I think I can say that the Air Ministry's suggestions would very nearly meet with the hon. Lady's full approval. I hope she will accept my assurance that we are pressing the matter as hard as we can. The position at the moment is that the allowance is £10, exactly the same as is authorised for R.A.F. officers. Until comparatively recently, the adequacy of the allowance has not been questioned, for 1259 many reasons, possibly because not many women have been pressed into these areas and possibly only those volunteered who were capable of paying.
§ Miss WardDo I understand that representations from officers themselves have never been made to the Air Ministry?

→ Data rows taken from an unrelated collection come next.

Within r2SCAN, boron carbide (Cm) is found to have a specific heat at 300 K of 0.949 J/(g K).

ScAl7N8 (Cm) was studied in r2SCAN, where its specific heat at 300 K equals 0.725 J/(g K).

First-principles data

Calculations on Nb3Fe3B in Fd-3m with DFT-r2SCAN yield a maximum local moment m_max of 2.72 Bohr magnetons, a magnetisation μ_0M of 0.71 T, a magnitude of the spin polarisation of the Fermi-level density of states of 7 % and an E(lowest non-FM order) − E(FM) of 158 meV per magnetic atom.
With DFT-r2SCAN, we obtain for the (11-20) surface of CaMgMnP2 in No. 156 a surface energy per unit area of 1.05 J/m^2.
With DFT-r2SCAN, we obtain for ZnBe5N4 in No. 59 a volume per atom of 7.8 A^3/atom.
Calculations on FeMoF6 in No. 74 with r2SCAN+U yield a B_0 of 48 GPa.
Calculations on V12Mo3C14 in No. 193 with DFT-r2SCAN yield a net spin moment of 0.00 μB/atom.
With DFT-r2SCAN, we obtain for the (211) surface of Rb3AgO in No. 221 (remark: may be polar) a surface energy per unit area of 0.23 J/m^2.
Calculations on Rb2CuPd2S4 in Fmmm with r2SCAN+rVV10 yield a volumetric mass density of 4.47 g cm⁻³, an E_compound − E_competing phases of 33 meV atom⁻¹ and an atomization energy per atom of 3.78 eV/atom.
Calculations on SrLaCuMnO6 in No. 146 with r2SCAN+U yield a maximum local moment m_max of 2.59 Bohr magnetons, a magnetisation μ_0M of 0.00 T and an E(lowest non-FM order) − E(FM) of -15 meV per magnetic atom.
With r2SCAN+rVV10, we obtain for AuWSe3 in P-1 a net spin moment of 0.00 μB/atom.
With r2SCAN+rVV10, we obtain for TaPtTe3 in R-3m a net spin moment of 0.00 μB/atom.
With r2SCAN+rVV10, we obtain for SnW2Se6 in P3 a volume per atom of 23.4 A^3/atom.
Calculations on potassium aurate in No. 53 with DFT-r2SCAN yield a calculated E_g of 1.17 eV.
Calculations on SrHf2CoP4 in P21/m with r2SCAN+rVV10 (remark: the magnetic order is undecided) yield a net spin moment of 0.05 μB/atom.
Calculations on Cs4(OH)I3 in P4mm with DFT-r2SCAN yield a net spin moment of 0.00 μB/atom.
With DFT-r2SCAN, we obtain for Ca3RhBi3 in Pnma a volume per atom of 30.0 A^3/atom.
Calculations on Cr5Nb2W2O18 in P42nm with r2SCAN+U yield a maximum local moment m_max of 2.48 Bohr magnetons, a magnetisation μ_0M of 0.16 T and an E(lowest non-FM order) − E(FM) of -7 meV per magnetic atom.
Calculated properties

formula & space group & case & method & remark & result & expt. \\
\hline
monoclinic ZrO2 & P21/c & +3.6% shear strain between [010] and [001] & DFT-PBE & doubtful: the differences between the cells may be largely numerical noise or rounding & orientationally averaged effective hole mass (harmonic average) 2.622 m0 & - \\
B₂NP & P6̄m2, No. 187 & pressurized to 3 GPa & rSCAN & - & calculated minimum direct energy gap 0.565 eV & - \\
Al₂BN₃ & P3m1, No. 156 & - & DFT-PBE & doubtful & conduction-band effective mass 0.67 m0 & - \\
MgSc₂GeO₆ & P2₁/c, No. 14 & pressurized to 15 GPa & DFT (r2SCAN) & - & lowest zone-center optical phonon frequency (negative if imaginary) 121.7 cm^-1; ⟨ε_∞⟩ 4.211; isotropically averaged refractive index n(λ → ∞) 2.052 & - \\
NaH & Fm-3m & +0.5% biaxial strain in the (001) plane & AM05 & - & calculated minimum direct energy gap 4.553 eV & - \\
RbLaSn2O6 & P4/mmm & -0.75% biaxial strain in the (100) plane & DFT-PBEsol & - & strain-induced change in total energy 1.807 meV/atom; mean in-plane normal stress in the tension-positive convention -2.595 GPa & - \\
carbon dioxide (CO₂) & P6₂22, No. 180 & pressurized to 6 GPa & mBJ & - & calculated band gap 8.2 eV & - \\
ordered Cd₀.₂Zn₀.₈Se & I4̄m2, No. 119 & ε = +1.6% along [110], all other strain components zero & DFT-PBE & - & calculated minimum direct energy gap 0.855 eV & Cd0.2Zn0.8Se (alloy, zincblende, F-43m): band gap 2.37 eV (film, 300 K, spectroscopic ellipsometry) \\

§ Commander BrabnerI have seen the papers, and have gone into the matter. The adequacy of the amount has not been seriously challenged. We cannot offer these things when there is no desire that they should be had. But now I am saying, quite definitely, that the amount has been challenged, and that we will do something to put it right. Recently, the three Service Departments, as the hon. Lady knows, received representations of the need for an increase, and these claims are now being sympathetically considered. I am sure that both my hon. Friends would not mind me saying that they are not the only people who have been to these areas during the war, and that they do not possess a monopoly of sympathy for the people who are there now. We are in favour, in the Air Ministry, of an increase, and now there remains only the question of a settlement of the extent of the increase between the three Services concerned. I am confident—in fact, I can say I am certain—that a decision will be reached shortly on this matter.
1260 There is one other thing I feel I ought to say, and that is that Government Departments are not creaking and groaning things which work in a world of their own. There are women in them with great experience, and I am confident that the Treasury, in this matter, will not be brow-beaten, and that neither will they be unreasonable. I feel that we ought to give them credit for at least being as forthcoming as they have been so far. At this stage of the negotiations I cannot give more details. I feel that the raising of this matter to-day has forced me to be less informative than I might have been, and careful of what I have been saying. But at the same time, I hope that in not being able to give a favourable answer to the hon. Lady, I will not cause any alarm or despondency in the minds of those officers who are being posted to these climates, because I can assure them that the matter is under very active consideration and that I hope to be able to make an announcement in the very near future of considerable improvement in the rates of kit allowances.
§ Question put, and agreed to.
§ Adjourned accordingly at Twenty-three Minutes after Five o'Clock, till Tuesday next, pursuant to the Resolution of the House this day.